Introduction

McNamara is an important early work that can function as a reference point to one of the artist's most important long-term projects, namely a complex research project originating with the artist's 1992 script for a film based on the encounters of several real-life historical and fictional characters. Entitled McNamara, the film was to center chiefly on fictional dialogues between Robert McNamara, US Secretary of Defense under John F. Kennedy, and Hermann Kahn, a military strategist and systems theorist employed at the RAND Corporation and who was influential during the Cold War. The film was also to include fictional letters written to President Kennedy by the economist John Galbraith and extended conversations between two female characters initially referred to in the script as 'Fiddle and Feddle'. Described as 'intimate friends of President Kennedy', in a later script the women received the (fictional) names Diane Rosenthal and Lara Debchenski. Their conversation appears at first as a lighter narrative track, but actually functions as both knowing and innocent commentary from a meta-historical perspective. Paradoxically, the figures of the young women are both omniscient, but sound somewhat vacuous. 

 

In 1994, the opening sequence was realized as an animated cartoon film.

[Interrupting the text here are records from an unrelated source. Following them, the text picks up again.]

Calculated properties

* VSnSe₄ (space group P2/m), +1.2% strain applied along the [001] axis: PBE+D3(BJ) lattice parameter a 5.661 Å, b-axis length 3.545 Å, cell parameter along the c axis 6.726 Å, density 5.978 g/cm^3, average nearest-neighbor distance 2.541 Å, distance from vanadium to the closest atom in its first coordination shell 2.488 Å
* Ca2N (space group R-3m), at 3 GPa: DFT-PBE lattice parameter a 3.542 Å, cell parameter along the c axis 18.47 Å, density 2.337 g/cm^3, average nearest-neighbor distance 2.398 Å, distance from calcium to the closest atom in its first coordination shell 2.398 Å, longest Ca–X distance (X = first-shell neighbor) 2.398 Å [measured: Ca2N (R-3m) at ambient pressure: a = 3.627, c = 18.972 Å (298 K, diffraction)]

r2SCAN-D4//ωB97X-D3(BJ) predicts that the gas-phase dissociative ionization e⁻ + Mn(MeCp)(CO)3 → Mn(MeCp)(CO)2⁺ + CO + 2 e⁻ (remark: the double hybrid and the other functionals disagree) has a thermochemical threshold at 0 K of 9.46 eV.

First-principles data

MACE-MPA-0 (machine-learned potential) predicts that the (10-10) surface plane of hexagonal tungsten mononitride in P6_3mc (thickness t = 10.0 Å) has a surface energy per unit area of 1.82 J/m2. PW91 predicts that the (110) surface plane of B1 lanthanum monophosphide (thickness t = 12.7 Å) (remark: doubtful: it includes the strain energy of another functional's geometry) has a surface energy per unit area of 1.17 J/m2. PW91 predicts that the (11-20) surface plane of rhombohedral SSn2Te in R-3m (thickness t = 4.3 Å) has a VBM depth below vacuum of 4.80 eV. r2SCAN predicts that the (010) surface of Nb2AsP in Imm2 (11.9 Å film) has a ⟨d_NN⟩ of 2.530 Å, a z_max − z_min of the slab's atomic positions of 10.42 Å and a separation of the closest pair of atoms of 2.467 Å.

Simulation summary

vapor-phase SiH2 insertion into a bond of CuCl producing Cu(SiH2Cl)
functional: CCSD(T)//ωB97X-D3(BJ)
remark: the same calculation in ωB97M-V missed its lab check on transition metals' reaction enthalpies
enthalpy of reaction at 298 K: -246.3 kJ mol⁻¹

an isolated pair of neutral O and Cl atoms, lowest electronic state found, relative to the separate atoms
functional: scalar-relativistic r2SCAN
remark: not checked against measurements
potential energy of interaction with the atoms 0.35 Å apart: 907.5 eV
potential energy of interaction with the atoms 0.4 Å apart: 651.2 eV
potential energy of interaction with the atoms 0.45 Å apart: 484.7 eV
potential energy of interaction with the atoms 0.5 Å apart: 371.9 eV
potential energy of interaction with the atoms 0.6 Å apart: 224.6 eV
potential energy of interaction with the atoms 0.7 Å apart: 126.3 eV

In-Ga-Zn oxide (amorphous, 1:3:2 metal atomic ratio), O atom (neighbours Zn at 1.99 Å (which has 4 O), Zn at 2.03 Å (4 O), Zn at 2.05 Å (4 O), In at 2.11 Å (5 O)), defect-free, melt-quenched sample 5
functional: r2SCAN meta-GGA
remark: not checked against measurements; a learned potential made the glass
initial-state O 1s core-level binding energy shift relative to the O average in the defect-free film: -0.09 eV

the reaction HCOOH* → HCO* + OH* on Rh(211)
functional: optB88-vdW//rev-vdW-DF2
remark: the same calculation in rev-vdW-DF2 missed its lab check
activation barrier relative to the adsorbed reactant: 0.64 eV
E_a,app (from the gas-phase reactant): -0.39 eV

gas-phase ion-pair formation e⁻ + Si(CH2tBu)Cl3 → SiCl3⁻ + CH2tBu⁺ (rearranged) + e⁻
functional: B2GP-PLYP-D3(BJ)//ωB97X-D3(BJ)
remark: not checked against measurements
thermodynamic threshold (T = 0 K): 7.42 eV

dissociative electron attachment to gas-phase CrOBr3 yielding O⁻ and CrBr3
functional: CCSD(T)//ωB97X-D3(BJ)
remark: not checked against measurements; some of this molecule's thresholds have a large triples correction
thermodynamic threshold (T = 0 K): 3.14 eV

In-Ga-Zn oxide (amorphous, 3:1:2 metal atomic ratio), O atom (neighbours Zn at 1.91 Å (which has 4 O), Zn at 1.96 Å (4 O), In at 2.21 Å (6 O), In at 2.37 Å (6 O)), pristine structure from quench run 2, 1 eV line broadening, absolute energy scale set by the measured peak of ZnO
functional: r2SCAN with a full core hole
remark: such values missed their lab check; a learned potential made the glass
X-ray absorption onset E_onset at the O K edge (0.25 Mb criterion): 531.93 eV
spectral centroid E_c of the oxygen K-edge absorption in the range 528 to 548 eV: 538.27 eV
energy position of peak 1 of 3 in the O K-edge X-ray absorption near-edge structure: 533.8 eV
O K-edge photoabsorption peak location (no. 2 of 3): 537.1 eV
photon energy at the 3rd of 3 O K-edge absorption maxima: 544.8 eV

a-InGaZnO4 at a low density of 5.53 g/cm³, O atom (bonded to 2 Ga and 1 Zn at 1.85 to 2.13 Å), defect-free, melt-quenched sample 8
functional: r2SCAN meta-GGA
remark: such values missed their lab check; a learned potential made the glass
C_Q(¹⁷O): 4.11 MHz
quadrupolar asymmetry: 0.54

The approximately 2 minute long film was shown on a Brionvega Algoi TVC with copies of the script. 

 

Early scenarios such as McNamara, Erasmus and IBUKA or What if? created the conceptual basis for Gillick's object-based work such as his discussion platforms which remain indebted to the creation of environments as charged spaces for 'discussion, delay, negotiations, conciliation, retraction', or in short, processes of communication and social interaction.